While this might not be your life, for many of us who are divorced or separated, this is our reality. “Happily ever after” doesn’t always look the way we imagined it would when we first brought our child into the world. This point is driven home at the holidays when schedules and budgets become even tighter than normal. Everyone envisions spending the holidays with their child by their side, and tempers can flare when previous agreements about custody conflict with our desires.
It seems like an impossible task, but we can effectively co-parent through the holidays if we are willing and follow a little bit of the same advice that we give our children: “You have to share.”
Sharing Really Is Caring
We teach this basic life skill to our children before they are old enough to even speak. Sharing is caring. Sharing is nice. It’s a little different when you have to do it while you’re facing the possibility of your baby missing an important family tradition because they are with their other parent. You can do this, I promise.

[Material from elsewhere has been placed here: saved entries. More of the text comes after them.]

DFT results

When AuAg (P$\bar{3}$m1) is calculated with r²SCAN, the a is 2.892 Å, the c is 9.637 Å, the theoretical density is 14.51 g/cm³ and the average nearest-neighbor distance is 2.891 Å.
When Zr$_3$Mg (Pmmm) (constrained to the Zr$_3$Zn lattice) is calculated with r²SCAN (remark: doubtful), the mean Fermi speed is 3.126 10⁵ m/s.
When Mg$_3$NBi (Pm$\bar{3}$m) is calculated with PBEsol+D3(BJ), the calculated band-gap energy is 0.66 eV.
When MgZn2In2Se6 (P1) (-1% biaxial strain in the (100) plane) is calculated with GGA-PBEsol, the softest optical mode frequency at q = 0 (negative if unstable) is 42.65 1/cm.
{"formula": "In8Te3Se3S2", "sg": "P3m1", "xc": "PBE+D3", "remark": "doubtful: it includes the strain energy of another functional's geometry", "heat of formation [eV atom⁻¹]": -0.44}
{"formula": "GeHfO4", "sg": "P63mc", "xc": "DFT-r2SCAN", "heat of formation [eV atom⁻¹]": -2.66}
{"formula": "wurtzite AlN", "sg": "P63mc", "experiment": "formation enthalpy = -318 kJ/mol (298.15 K)", "xc": "LAK", "remark": "doubtful: it includes the strain energy of another functional's geometry", "heat of formation [eV atom⁻¹]": -1.61}
{"formula": "ordered GaSb0.5As0.25P0.25", "sg": "P-42m", "xc": "PET-OMat-S (machine-learned potential)", "heat of formation [eV atom⁻¹]": -0.21}
{"formula": "ordered Sn0.25Si0.75C", "sg": "P-43m", "xc": "DFT (LDA)", "heat of formation [eV atom⁻¹]": 0.10}
{"formula": "ScInGa2O6", "sg": "R3", "xc": "DFT-PBEsol", "heat of formation [eV atom⁻¹]": -2.26}
{"formula": "Ru5Rh", "sg": "C2/m", "xc": "DFT-r2SCAN", "remark": "doubtful: it includes the strain energy of another functional's geometry", "heat of formation [eV atom⁻¹]": 0.09}
{"formula": "SnPtS2Se2", "sg": "Pm", "case": "sheet, 1 layer", "xc": "MACE-MPA-0+D3(BJ) (machine-learned potential)", "heat of formation [eV atom⁻¹]": -0.32}
{"formula": "h-GaTe", "experiment": "GaTe (C2/m): formation enthalpy = -78 kJ/mol (298 K, calorimetry)", "xc": "PBE+D3(BJ)", "heat of formation [eV atom⁻¹]": -0.31}
{"formula": "MgSn3O4", "sg": "Pmm2", "xc": "r2SCAN+D3(BJ)", "heat of formation [eV atom⁻¹]": -1.69}
{"formula": "ordered BiSb0.75As0.25", "sg": "R3m", "xc": "PET-OMAD-S (machine-learned potential)", "heat of formation [eV atom⁻¹]": 0.00}
{"formula": "Ti2CN", "sg": "R-3m", "xc": "DFT-r2SCAN", "heat of formation [eV atom⁻¹]": -1.54}
{"formula": "MgAl3Si8", "sg": "R-3m", "xc": "DFT-r2SCAN", "heat of formation [eV atom⁻¹]": 0.24}
{"formula": "Cu2CdSnTe2S2", "sg": "Fmm2", "xc": "r2SCAN+rVV10", "heat of formation [eV atom⁻¹]": -0.37}
{"formula": "ZnCd3Sn2O8", "sg": "Pm", "xc": "DFT-PBEsol", "heat of formation [eV atom⁻¹]": -1.40}
{"formula": "ZrTi2NbN4", "sg": "R3m", "xc": "MACE-MPA-0 (machine-learned potential)", "heat of formation [eV atom⁻¹]": -1.55}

DFT results

| crystal | space group | method | PBEsol ⟨F⟩ of Ge [N/m] |
|---|---|---|---|
| orthorhombic TmRuGe | No. 62 | PBEsol, harmonic | 162 |
| trigonal TbAl2Ge2 | No. 164 | PBEsol, harmonic | 141 |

First-principles data

Q: What does rev-vdW-DF2//r²SCAN+rVV10 give for the etch step (*Si)2(*SiCl)Si• + CHF3(g) → (*Si)2(*SiCl)SiF + CHF2(g) (the dangling bond taking F from CHF3) on Si(100)-(2×1):Cl with one Cl per dimer atom (A_cell = 1.18 nm²) (remark: not checked against measurements)?
A: The initial-state adsorption energy Ead (negative for binding) is -0.17 eV, the ΔE_rxn with reactants and products at infinite separation is -0.22 eV, the energy change on forming the adsorbed products from the separated reactants is -0.34 eV and the desorption energy of the gas-phase product is 0.12 eV.

Task: estimate the rev-vdW-DF2//r²SCAN+rVV10 result for the etch step (*O)3SiCl + HCl(g) → (*O)2SiCl2 + *OH (HCl breaking the Si-O back bond) on (101) surface of α-cristobalite SiO2 with a single-silanol density of 4.9 nm⁻² (A_cell = 1.63 nm²) (remark: not checked against measurements).
Answer: initial-state adsorption energy Ead (negative for binding) -0.32 eV, ΔE (separated reactants → product) 0.92 eV and reaction energy from separated reactants to product at the most favorable site found 0.11 eV

Q: What does RPBE//r²SCAN+rVV10 give for the reaction Si3H8(g) → SiH(SiH3)2* + H* (dissociative adsorption) at the two atoms of one dimer (bare Ge and bare Ge) on clean Si(001)-2×1 (2.36 nm² cell) (remark: not checked against measurements)?
A: The pre-reaction adsorption energy, negative when bound is 0.20 eV and the reaction energy ΔE, separated reactants → product is -0.79 eV.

PBEsol predicts that Si: silicon with 3 Au added and 1 Si removed, in charge state −1, structure 34191d has an energy referenced to the starting point of -0.60 eV.
PBEsol gives HfO2: polar orthorhombic HfO2 with 3 Si and 1 H added, and 3 Hf removed, in charge state −1, structure b54c11 an energy referenced to the starting point of -1.86 eV.
r²SCAN predicts that BN: monolayer hexagonal BN with 3 C added and 2 N removed, structure 2b9934 has an energy referenced to the starting point of -5.14 eV.
PBEsol predicts that Al2O3: α-Al2O3 with 1 O and 4 H added, in charge state +2, structure 0f4edf has an energy referenced to the starting point of -1.19 eV.
PBEsol gives SiO2: α-quartz with 1 N and 3 H added, in charge state +1, structure 71cc8b an energy referenced to the starting point of -0.89 eV.
PBEsol gives SiC: 4H-SiC with 3 C added and 1 Si removed, structure 3c0856 an energy referenced to the starting point of -2.78 eV.
r²SCAN gives AlN: AlN with 1 C added, and 1 Al and 2 N removed, in charge state +1, structure 962850 an energy referenced to the starting point of -3.79 eV.
PBEsol gives GaN: GaN with 2 N and 2 H added, in charge state +2, structure 2cc957 an energy referenced to the starting point of -0.46 eV.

Part of being an effective co-parent is remembering that you are equals, and everybody deserves a turn with your child, especially during the holidays.
Don’t Be Mean
Your ex might drive you crazy for a variety of reasons. I’m sure they are good reasons, and you have every right to feel whatever series of emotions that come into play while dealing with them. When they are being difficult about who will have your child on which day, you may feel the need to lash out. Resist this urge, my friend. It is the holiday season, and besides that, any frustration you feel does not need to be shown in front of your child.
The greatest gift your child can see this season is to watch her parents talk things through and resolve conflicts peacefully. Grit your teeth and bear it, and don’t be mean (even if they deserve it).

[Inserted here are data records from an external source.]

Calculated properties

Crystal & Space group & Method & Absorption threshold for vertical transitions at α = 1 μm⁻¹ [eV] & Calculated absorption edge offset above E$_g$ [eV] & Absorption threshold for vertical transitions at α = 10 μm⁻¹ [eV] & Direct-transition absorption coefficient α(589 nm) [per μm] & Theoretical maximum power conversion efficiency of a 0.5 μm thick solar cell from direct absorption [%] \\
\hline
BaH$_4$KLi & Cmcm, #63 & r²SCAN shifted to the HSE06 gap & 4.43 & 0.52 & 4.76 & 0.00 & 0.0 \\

crystal, space group, functional, plasma frequency [eV], √⟨v_F²⟩ [×10⁵ m/s], ρλ [×10⁻¹⁶ Ω m²], lowest plasma frequency ωp [eV], ħω_p (max) [eV], resistivity × MFP along the best axis [×10⁻¹⁶ Ω m²]
Sr4Ag3Au, "Pmm2, orthorhombic", r2SCAN, 4.15, 5.72, 18.1, 3.48, 4.88, 13.8
Ca2Au4ZnSi3, P-4m2, r2SCAN, 5.39, 7.72, 13.6, 5.11, 5.53, 12.3
V2RuC, "R-3m, rhombohedral", r2SCAN, 5.27, 4.16, 8.00, 3.56, 5.95, 6.55
In4As3Se, "I-42m, tetragonal", r2SCAN+rVV10, 3.52, 7.32, 29.6, 3.36, 3.60, 28.7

compound & symmetry & case & functional & result & experiment \\
\hline
L12 Ni₃Fe & - & - & r²SCAN+rVV10 & density of electronic states g(E) within roughly 0.2 eV on either side of the Fermi level 0.583 states/eV per atom; mean carrier speed at the Fermi energy 3.923 10⁵ m/s; spin polarisation near the Fermi level -55.44 %; maximum local spin moment 3.201 Bohr magnetons & ordered moment 2.99 μB (Cu3Au type, for Fe, ordered state) \\
hexagonal ZnRh₃ & P-6m2, No. 187 & - & LDA & density of electronic states g(E) within roughly 0.2 eV on either side of the Fermi level 1.227 states/eV per atom; mean carrier speed at the Fermi energy 3.186 10⁵ m/s & - \\
AlIn2GaO4F4 & Cm & - & HSE & calculated Eg 3.63 eV & - \\
TiAg3 & P63/mmc & +1% biaxial strain in the (0001) plane & MACE-MPA-0 (machine-learned potential) & energy relative to the unstrained structure 1.657 meV atom⁻¹; mean in-plane stress σ∥ (positive = tensile) 1.472 GPa & - \\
Computed values

Q: What does PBE give for CaLiSb [Pnma]?
A: The density ρ is 3.78 g/cc, the decomposition energy (negative if stable) is -110 meV/atom and the energy of cohesion is 3.02 eV atom⁻¹.

Task: estimate the r2SCAN+U result for F$_{7}$MoTc [Cmmm].
Answer: density ρ 4.25 g/cc and decomposition energy (negative if stable) 45 meV/atom

Task: estimate the r²SCAN result for AgCl$_{2}$Cs [Cmme].
Answer: density ρ 3.99 g/cc

Q: What does r²SCAN give for InSe$_{2}$Ta [P$\bar{6}$m2]?
A: The density ρ is 8.28 g/cc, the decomposition energy (negative if stable) is 24 meV/atom, the energy of cohesion is 4.57 eV atom⁻¹ and the density of states at the Fermi level is 0.36 per eV per atom.

Task: estimate the r2SCAN+rVV10 result for Cs2SrTa2O7 [I4/mmm].
Answer: density ρ 7.21 g/cc, decomposition energy (negative if stable) -37 meV/atom and energy of cohesion 6.37 eV atom⁻¹

Q: What does r²SCAN give for GeO$_{4}$Pa [I4$_{1}$/amd]?
A: The density ρ is 7.29 g/cc.

Task: estimate the r²SCAN result for CuFe$_{2}$O$_{4}$Tl [C2/m].
Answer: density ρ 5.70 g/cc and energy of cohesion 4.57 eV atom⁻¹

In experiments on B2O3 (amorphous), the density is 1.84 g/cm³ (293 K). In experiments on B2O3 (phase not stated), the cohesive energy is 748.81 kcal/mol (single crystal, 0 K).
Task: estimate the r²SCAN result for boric oxide [P2].
Answer: density ρ 1.91 g/cc, decomposition energy (negative if stable) 27 meV/atom and energy of cohesion 6.70 eV atom⁻¹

Ask for Help If You’re in Trouble
If you find that tensions are growing every year, it is time for you to take action. If you and your ex cannot get along, try some new options to keep things civil. That means you can communicate through other channels: find a level-headed relative or mutual friend to help the two of you sort through your differences without taking sides.

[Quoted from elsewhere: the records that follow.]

First-principles data

| compound | space group | theory | remark | me* [m₀] |
|---|---|---|---|---|
| K4Sr4AsPBi2 | I4mm | r²SCAN | - | 0.22 |
| SrCaMo2O8 | I-4 | r²SCAN | - | 2.75 |
| CsRb2TlCl6 | R3 | HSE | - | 1.03 |
| YTl2BiSe2S2 | P2/m, No. 10 | HLE16 | - | 0.29 |
| In3Al4P4As3 | R3m, No. 160 | AK13 | - | 0.23 |
| B5N3PAs | Imm2 | GGA-PBEsol | doubtful: the gap is so narrow that the bands may be inverted | 0.26 |
| ordered Sn0.5Ge0.1Si0.4 | Imm2, No. 44 | LAK | - | 0.16 |
| AgAlGeSe2S2 | C2 | LDA | - | 0.54 |
| BSiPN4 | R3, No. 146 | HSE | - | 1.48 |
| In4As2PSb | I-4, No. 82 | HISS+SOC | - | 0.05 |
| RbCdInCl6 | P312 | HLE17 | - | 1.20 |
| LiSr2AgSb2 | P-6m2, No. 187 | r²SCAN | - | 0.32 |
| LaYSc2Ge2O10 | C2 | rVV10 | - | 0.46 |
| ScCuSnS3 | Cmc21, No. 36 | GGA-PBEsol | doubtful | 0.75 |
| AgBiSnS4 | Imma, No. 74 | r²SCAN | - | 0.31 |
| SnPtO4 | Fdd2, No. 43 | MVS | - | 0.52 |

{"formula": "Hf8N7Pt2", "sg": "R3m", "xc": "DFT (r2SCAN)", "energy of formation [eV/atom]": -1.68}
{"formula": "NiO3Sr", "sg": "Pnma", "xc": "r2SCAN+rVV10", "energy of formation [eV/atom]": -2.01}
{"formula": "rock-salt TaC", "sg": "Fm-3m", "xc": "DFT (r2SCAN)", "energy of formation [eV/atom]": -0.69, "measured": "formation enthalpy -144.63 kJ/mol (298 K)"}
{"formula": "SrB2C2", "sg": "I4/mcm", "xc": "DFT (r2SCAN)", "energy of formation [eV/atom]": -0.38}
{"formula": "GaMnO3", "sg": "P-1", "xc": "hybrid DFT (HSE06)", "energy of formation [eV/atom]": -1.93}
{"formula": "WHg7As7P6", "sg": "R3", "xc": "r2SCAN+rVV10", "energy of formation [eV/atom]": 0.19}
{"formula": "cubic N4Si3", "xc": "r2SCAN+rVV10", "energy of formation [eV/atom]": -1.21, "measured": "formation enthalpy -776 kJ/mol (powder, oxide melt drop solution calorimetry)"}
{"formula": "GdLiOSe", "sg": "P4/nmm", "xc": "DFT (r2SCAN)", "energy of formation [eV/atom]": -2.61}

DFT results

1. cubic LiScPtZn intermetallic (space group F-43m, No. 216): r²SCAN ΔH_f -0.73 eV atom⁻¹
DFT results

Within ωB97X-D3(BJ), the gas-phase protolysis Rh(CH2CHCH2)(CO)2 + HCl → RhCl(CO)2 + CH3CHCH2 is found to have a Rh–C bond distance (reacting bond, first reactant) of 2.17 Å, a Mayer bond order (MBO) of the reactive Rh–C bond in the first reactant of 1.51, a q(Rh) (Hirshfeld, reactant 1) of 0.16 e, a R_H–Cl (reacting bond in reactant 2) of 1.28 Å and a Mayer bond order of the reacting H-Cl bond in the second reactant of 0.99.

Consider a great family counselor to reach a resolution that will smooth the process of having to talk with each other. There is no shame in asking for help, especially when you’re struggling.
In an ideal world, you would always have your child by your side every day—even holidays. Remember that they have another parent who loves them just as much as you do, and they are feeling the same conflict in having to share that you do. Take a deep breath, count to 10 and prepare to play fair.
Maybe a holiday miracle will happen and you all can get along—even if it is just for the kids.